Recent advances in generative language modeling applied to discrete speech tokens presented a new avenue for text-to-speech (TTS) synthesis. These speech language models (SLMs), similarly to their textual counterparts, are scalable, probabilistic, and context-aware. While they can produce diverse and natural outputs, they sometimes face issues such as unintelligibility and the inclusion of non-speech noises or hallucination. As the adoption of this innovative paradigm in speech synthesis increases, there is a clear need for an in-depth evaluation of its capabilities and limitations. In this paper, we evaluate TTS from a discrete token-based SLM, through both automatic metrics and listening tests. We examine five key dimensions: speaking style, intelligibility, speaker consistency, prosodic variation, spontaneous behaviour. Our results highlight the model’s strength in generating varied prosody and spontaneous outputs.
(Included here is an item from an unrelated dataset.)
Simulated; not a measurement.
{"compound": "Hf(C7H7)(C5H5)", "formula": "C12H12Hf", "g_per_mol": 334.7, "ligands_with_charges_guessed_from_their_bond_lengths": {"C7H7": "C1=CC=C[CH-]C=C1, bound by 7 C in the start", "C5H5": "c1cc[cH-]c1, bound by 5 C in the start"}, "crystal": "This packing is hypothetical. The start is the measured structure of Zr(C7H7)(C5H5) (at 133 K, Tamm et al., 2005, doi:10.1021/om050192c; COD 4061467), with its Zr replaced by Hf. A real crystal of the compound, if there is one, may pack or join in another way, which would probably make it less volatile. As it's used here, it's in Pnma and is made of molecules, with 4 C12H12Hf in a primitive cell.", "method": "Plane-wave PAW DFT in VASP 6.6.1, at 520 eV, without spin–orbit coupling. rev-vdW-DF2 relaxed the crystal, with its cell and in its starting symmetry unless a mode at Γ proved clearly unstable, and the free molecule. r²SCAN-D4, r²SCAN+rVV10 and, in all but the dearest crystals, PBE0-D4 are single points on those structures. The compound is taken to stay this crystal and to evaporate whole: melting, other crystal forms, the loss of a ligand and decomposition weren't calculated, so a value doesn't show that it can be sublimed. Each molecule is in a cube that keeps it over 9 Å from its images, with a dipole correction. The crystal's k-mesh is 2×2×2 for its energies, in a primitive cell of 8.1×10.5×11.0 Å. PBE0's exact exchange is cut off at 7 Å in both phases. No larger or smaller molecule was tried in the vapour. Every method shares rev-vdW-DF2's harmonic vibrations. The crystal has no thermal expansion or disorder, which overstates the entropy of sublimation and the pressure. The gas is ideal, with one conformer and any mirror image. Above its melting point the real pressure is the liquid's, which is lower. The vibrations come from finite differences, the crystal's in a cell of 200 atoms at one k-point, with Phonopy. Imaginary modes count as real, and none as under 8 cm⁻¹. By our own approximation, each group that can turn has a weak further spring, so that its entropy tends to a free rotor's and doesn't grow without limit.", "known_errors": ["In a check against measurements, with results for 106 of its 112 compounds, rev-vdW-DF2 met our marks for enthalpies and temperatures, but missed our mark for changes between like compounds. They're mostly halides, carbonyls, cyclopentadienyls and β-diketonates, with no amide or alkoxide.", "On 65 measured crystals the enthalpy's mean error was 12% in rev-vdW-DF2, 12% in r²SCAN-D4, 18% in r²SCAN+rVV10 and 10% in PBE0-D4, with biases of +7%, +2%, +16% and +2%. Part of that is the measurements', as two of one compound differ by 13% on average, in the 37 that have several. In rev-vdW-DF2 the change between 78 like pairs was off by 12 kJ/mol (70% of its mean size), with the right sign in 32 of the 42 changes of 10 kJ/mol or more.", "On 29, the kelvins at which a measured pressure is reached were off by 8%, 12%, 8% and 12%, in that order of methods, and the pressures by a mean 1.0, 1.7, 1.0 and 1.7 powers of ten. For the 16 metal-organics, hypothetical packings included, log10 of the calculated pressure over the measured one averaged +1.4, +2.1, +0.3 and +2.6, and 9 M(acac)3's entropies of sublimation were 13 to 24% too high, which r²SCAN+rVV10's high enthalpies offset.", "Hypothetical packings were off by 22% in 23 enthalpies and 16% in 6 temperatures, in rev-vdW-DF2. The worst temperature, ZrBr4's, was off by -44%.", "A second DFT program, our DFT code, repeated 44 early crystals' static energies on the same structures. It differed by a mean 1.5% in r²SCAN+rVV10, but was always lower in rev-vdW-DF2: by 4 to 7% for compounds with carbon, and by up to 18% for halides.", "On three small crystals in rev-vdW-DF2, Quantum ESPRESSO differed from VASP by −1 to +4%, and VASP's GW datasets by −9 to +1%, so that functional's values depend on the pseudopotentials.", "In small crystals, 680 eV (six tested) or finer grids (four) moved the static energies by 0.2% at most. Another 3 Å on the least vacuum and the mesh's least repeat (ten) moved them by up to 0.3%, or 2% in SbI3, and a larger cell for the vibrations moved the entropy by up to 5%.", "For a random 30 early molecules of over 35 atoms, a longer search of the gas's shapes, from another seed, gained at most 0.6 kJ/mol (0.3% of the static energy)."], "spin": {"net_unpaired_electrons": "0", "about": "No other spin of the crystal's own molecule was calculated."}, "sublimation": [{"change": "Hf(C7H7)(C5H5), crystal → Hf(C7H7)(C5H5), gas", "static_energy_kJ_per_mol": {"rev-vdW-DF2": 108.5, "r²SCAN-D4": 95.7, "r²SCAN+rVV10": 113.8, "PBE0-D4": 92.8, "range": "21.0 kJ/mol, 20% of their mean size"}, "enthalpy_at_298_K_kJ_per_mol": {"rev-vdW-DF2": 102.4, "r²SCAN-D4": 89.6, "r²SCAN+rVV10": 107.8, "PBE0-D4": 86.7, "range": "21.1 kJ/mol, 22% of their mean size"}, "entropy_at_298_K_and_1_bar_J_per_mol_K": 191, "zero_point_change_kJ_per_mol": -3.1}], "vapour_pressure_over_the_crystal": {"°C": [25, 100, 150, 200], "log10_Pa": {"rev-vdW-DF2": [-2.9, 0.6, 2.3, 3.6], "r²SCAN-D4": [-0.7, 2.4, 3.9, 5.0], "r²SCAN+rVV10": [-3.9, -0.1, 1.6, 3.0], "PBE0-D4": [-0.2, 2.8, 4.2, 5.3], "range": [3.7, 2.9, 2.6, 2.3]}, "K_at_which_it_is_133_Pa_(1_Torr)": {"rev-vdW-DF2": 417, "r²SCAN-D4": 364, "r²SCAN+rVV10": 439, "PBE0-D4": 352, "range": "87 K, 22% of their mean size"}}, "parts_of_the_first_static_energy_kJ_per_mol": {"parting_the_rigid_molecules_in_rev-vdW-DF2": 109.8, "their_relaxing_in_the_gas_in_rev-vdW-DF2": -1.3, "the_D4_term_of_r²SCAN-D4": 52.2, "the_D4_term_of_PBE0-D4": 89.9}, "in_rev-vdW-DF2": {"mean_bonds_Å": {"relaxed_crystal": {"Hf–C": 2.374}, "gas": {"Hf–C": 2.374}}, "crystal": {"density_g_per_cm3": 2.381, "short_contacts_between_molecules_Å": {"C···H": 2.54, "H···H": 2.34, "C···C": 3.57}, "lowest_optical_modes_at_Γ_cm-1": "28 29 30 31 41 44 44 45 46 48 51 54", "space_group": "Pnma", "hall_symbol": "-P 2ac 2n", "cell_Å_and_degrees": [10.95, 10.483, 8.133, 90.0, 90.0, 90.0], "fractional_sites": "Hf 0.1385 0.7500 0.4465; C 0.3483 0.7500 0.4586; C 0.3099 0.6267 0.4019; C 0.2222 0.5961 0.2765; C 0.1515 0.6815 0.1766; C 0.0903 0.7500 0.7412; C 0.0328 0.6398 0.6728; C 0.9404 0.6820 0.5614; H 0.4070 0.7500 0.5672; H 0.3431 0.5456 0.4735; H 0.1990 0.4951 0.2654; H 0.0800 0.6374 0.1022; H 0.1649 0.7500 0.8301; H 0.0559 0.5409 0.7008; H 0.8801 0.6220 0.4878"}, "gas": {"Hf(C7H7)(C5H5)": {"search": "The learned potential OrbMol-v2 relaxed 16 shaken starts, with any groups turned, and no other isomer tried. DFT relaxed the shape that it has in the crystal's start, and the potential's lowest. They ended within 0.3 kJ/mol. One ring was then turned halfway to its next atom and it was relaxed again, which gained under 0.3 kJ/mol, if anything.", "ligand_atoms_at_bonding_distance": "Hf has 12 C", "dipole_D": 2.07, "symmetry_within_0.3_Å": {"symmetry_number": 1}, "lowest_modes_cm-1": "11i 53 53 257 284 284 311 331 331 338 339 490", "structure_Å": "Hf 0.004 0.018 -0.003; C -0.400 -1.755 -1.423; C 0.875 -1.964 -0.800; C -1.644 -1.383 -0.813; C 1.219 -1.854 0.589; C -1.920 -1.121 0.570; C 0.376 -1.502 1.695; C -1.020 -1.173 1.687; C 1.431 1.973 0.463; C 0.102 2.335 0.831; C 1.458 1.770 -0.948; C -0.692 2.357 -0.353; C 0.146 2.007 -1.452; H -0.403 -1.793 -2.514; H 1.710 -2.139 -1.480; H -2.463 -1.174 -1.503; H 2.280 -1.957 0.820; H -2.919 -0.743 0.788; H 0.884 -1.374 2.652; H -1.429 -0.829 2.638; H 2.276 1.869 1.140; H -0.245 2.557 1.838; H 2.327 1.484 -1.536; H -1.752 2.597 -0.407; H -0.162 1.934 -2.493"}}}, "doubts": ["Some of these results are doubtful; see the notes after them."], "notes_on_the_results": {"doubts": ["Free Hf(C7H7)(C5H5) has 1 mode under 12 cm⁻¹ in size. Unless it's only a group's turning, such a mode swings too far in the harmonic model, and each may overstate the pressure two or three times."]}, "run_times": ["r²SCAN single point on a molecule, to choose its spin, in VASP (25 atoms): 98 s on 16 vCPUs (AMD EPYC).", "rev-vdW-DF2 relaxation of a crystal and its cell in VASP (100 atoms): 596 s on 16 vCPUs (AMD EPYC).", "rev-vdW-DF2 force constants of a crystal by finite differences in VASP, 2 runs (200 atoms): 4,112 to 6,183 s each on 16 vCPUs (AMD EPYC, Intel Xeon).", "phonons and free energies from the force constants, in Phonopy (100 atoms): 5 s on 4 vCPUs (AMD EPYC).", "single points on a crystal, up to r²SCAN+rVV10, in VASP (100 atoms): 185 s on 16 vCPUs (Intel Xeon).", "single points on a crystal, up to PBE0, in VASP (100 atoms): 1,090 s on 16 vCPUs (AMD EPYC).", "rev-vdW-DF2 single point on a molecule in its crystal's shape, in VASP (25 atoms): 79 s on 16 vCPUs (Intel Xeon).", "a search of a molecule's shapes, with the learned potential OrbMol-v2 (25 atoms): 29 s on 8 vCPUs (Intel Xeon).", "rev-vdW-DF2 relaxation of a molecule in VASP, 3 runs (25 atoms): 218 to 842 s each on 16 vCPUs (AMD EPYC).", "rev-vdW-DF2 force constants of a molecule by finite differences in VASP, 2 runs (25 atoms): 1,131 to 1,286 s each on 16 vCPUs (AMD EPYC, Intel Xeon).", "single points on a molecule, up to r²SCAN+rVV10, in VASP (25 atoms): 249 s on 16 vCPUs (AMD EPYC).", "single points on a molecule, up to PBE0, in VASP (25 atoms): 109 s on 16 vCPUs (AMD EPYC)."]}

["O", 0.9742, 0.2634, 0.4473], ["Mg", 0.3256, 0.3772, 0.6632], ["Mg", 0.7822, 0.7484, 0.6975], ["Mg", 0.8874, 0.8035, 0.8977], ["O", 0.979, 0.8716, 0.7199], ["O", 0.6391, 0.8265, 0.298], ["Mg", 0.2342, 0.5568, 0.5711], ["Al", 0.3329, 0.4427, 0.2647], ["O", 0.7922, 0.6805, 0.3065], ["Mg", 0.3107, 0.563, 0.454], ["O", 0.2521, 0.4395, 0.5166], ["O", 0.0041, 0.0082, 0.9006], ["O", 0.6573, 0.8917, 0.8342], ["Mg", 0.0345, 0.5702, 0.3843], ["O", 0.3909, 0.7778, 0.748], ["O", 0.6158, 0.9534, 0.5668], ["O", 0.9649, 0.1304, 0.676], ["Mg", 0.4545, 0.9375, 0.6886], ["Mg", 0.9641, 0.7638, 0.4436], ["Al", 0.4065, 0.1551, 0.6014], ["Mg", 0.7926, 0.891, 0.4471], ["O", 0.1935, 0.1161, 0.7099], ["Al", 0.8046, 0.8479, 0.3141], ["Mg", 0.957, 0.4201, 0.2996], ["O", 0.646, 0.2819, 0.7244], ["O", 0.0487, 0.6297, 0.3012], ["O", 0.1457, 0.3879, 0.6243], ["Mg", 0.7538, 0.2287, 0.2308], ["O", 0.5168, 0.518, 0.2534], ["Mg", 0.6253, 0.4823, 0.6143], ["Mg", 0.0007, 0.7725, 0.3098], ["Al", 0.5366, 0.8196, 0.5123], ["Mg", 0.0963, 0.5583, 0.7686], ["Mg", 0.7633, 0.3354, 0.7856], ["Mg", 0.2483, 0.6775, 0.3075], ["Mg", 0.6597, 0.4893, 0.2872], ["O", 0.1058, 0.595, 0.6972], ["O", 0.5972, 0.2742, 0.4456], ["O", 0.0955, 0.8329, 0.3787], ["O", 0.2847, 0.1074, 0.379], ["Al", 0.6795, 0.622, 0.5175], ["Al", 0.5394, 0.6919, 0.2537], ["O", 0.2981, 0.233, 0.606], ["Mg", 0.5951, 0.0204, 0.8484], ["Mg", 0.2062, 0.8799, 0.8655], ["O", 0.9198, 0.2536, 0.26], ["Mg", 0.008, 0.807, 0.7867], ["O", 0.3009, 0.2547, 0.7997], ["Mg", 0.9394, 0.5735, 0.6646], ["O", 0.1415, 0.4887, 0.3443], ["Mg", 0.6676, 0.594, 0.8297], ["O", 0.9801, 0.9635, 0.294], ["O", 0.797, 0.2765, 0.527], ["O", 0.8254, 0.6712, 0.559], ["O", 0.5886, 0.7056, 0.5371], ["Al", 0.0139, 0.052, 0.7226], ["O", 0.6967, 0.9819, 0.4788], ["Mg", 0.081, 0.1742, 0.607], ["Al", 0.2777, 0.105, 0.7657], ["O", 0.2855, 0.3888, 0.416], ["O", 0.7304, 0.4989, 0.7845], ["Al", 0.6393, 0.4374, 0.7265], ["Al", 0.2851, 0.9457, 0.3775], ["Mg", 0.255, 0.7818, 0.4775], ["Al", 0.9039, 0.8228, 0.5988], ["O", 0.1067, 0.8283, 0.5024], ["Mg", 0.0546, 0.0125, 0.3791], ["O", 0.292, 0.3439, 0.3196], ["Mg", 0.0317, 0.3591, 0.6927], ["O", 0.5878, 0.0624, 0.2513], ["O", 0.8654, 0.3644, 0.6515], ["O", 0.9544, 0.3675, 0.7657], ["O", 0.579, 0.443, 0.5351], ["Al", 0.3698, 0.4199, 0.7682], ["O", 0.0173, 0.7662, 0.6283], ["Al", 0.6854, 0.2439, 0.6644], ["O", 0.074, 0.2753, 0.8635], ["O", 0.4153, 0.7695, 0.6409], ["Mg", 0.0285, 0.164, 0.2792], ["O", 0.1403, 0.5922, 0.4473], ["O", 0.4822, 0.5614, 0.8067], ["O", 0.1643, 0.988, 0.8154], ["Mg", 0.4265, 0.9138, 0.5865], ["O", 0.6436, 0.0695, 0.6653], ["Al", 0.7198, 0.3842, 0.3997], ["Al", 0.1029, 0.9921, 0.5099], ["O", 0.0186, 0.191, 0.3571], ["O", 0.7415, 0.2019, 0.8366], ["Al", 0.7591, 0.0982, 0.5331], ["O", 0.344, 0.9936, 0.6346], ["Mg", 0.3958, 0.1289, 0.4686], ["O", 0.2436, 0.1607, 0.496], ["O", 0.8466, 0.3456, 0.3685], ["O", 0.698, 0.8154, 0.7436], ["O", 0.2556, 0.4523, 0.7276], ["O", 0.8477, 0.7871, 0.8245], ["Mg", 0.7815, 0.0256, 0.6373], ["O", 0.3541, 0.7591, 0.5363], ["O", 0.1394, 0.7333, 0.8022], ["O", 0.7468, 0.6925, 0.4583], ["Mg", 0.2975, 0.6323, 0.6911], ["O", 0.4689, 0.5238, 0.6179], ["O", 0.368, 0.8786, 0.3351], ["H", 0.8311, 0.4868, 0.2305], ["H", 0.1352, 0.3399, 0.2083], ["H", 0.6767, 0.8818, 0.2068], ["H", 0.496, 0.0354, 0.2385], ["H", 0.0157, 0.6716, 0.9086], ["H", 0.9793, 0.0701, 0.9176], ["H", 0.135, 0.3634, 0.8792], ["H", 0.6639, 0.5557, 0.9286]]}, "definitions": "The barrier for holes is the channel's valence edge less the insulator's, and that for electrons is the insulator's conduction edge less the channel's. By our own rule, the glass's valence edge passes over one filled level for every 20 anions, which in oxides usually puts it 0.2 to 0.7 eV under the highest, and with nitrogen can put it further. Its conduction edge passes over up to as many empty levels that are spread over fewer than ten atoms.", "run_times": ["r²SCAN and HSE06 on the channel in our DFT code, 2 runs (3 to 12 atoms): 8 to 30 s each on 16 vCPUs (AMD EPYC, Intel Xeon).", "melt, quench and vibrations of the glass with PET-MAD, 6 runs (129 atoms): 3,215 to 3,412 s each on 4 vCPUs (AMD EPYC).", "r²SCAN relaxation of the glass in our DFT code, 6 runs (129 atoms): 93 to 545 s each on 16 vCPUs (AMD EPYC, Intel Xeon).", "levels of the glass in our DFT code, once with HSE06 and twice with dielectric-dependent PBE0, 6 runs (129 atoms): 276 to 616 s each on 16 vCPUs (AMD EPYC, Intel Xeon).", "melt and quench of the film with PET-MAD, 16 runs (154 atoms): 995 to 3,412 s each on 4 vCPUs (AMD EPYC, Intel Xeon).", "relaxation of the sheet on the film with PET-MAD and D3, 16 runs (190 atoms): 307 to 845 s each on 4 vCPUs (AMD EPYC, Intel Xeon).", "r²SCAN+rVV10 relaxation of the stack in our DFT code, 16 runs (190 atoms): 71 to 178 s each on 16 vCPUs (AMD EPYC, Intel Xeon)."]}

It is also rated higher in naturalness and context appropriateness in listening tests compared to a conventional TTS. However, the model’s performance in intelligibility and speaker consistency lags behind traditional TTS. Additionally, we show that increasing the scale of SLMs offers a modest boost in robustness. Our findings aim to serve as a benchmark for future advancements in generative SLMs for speech synthesis.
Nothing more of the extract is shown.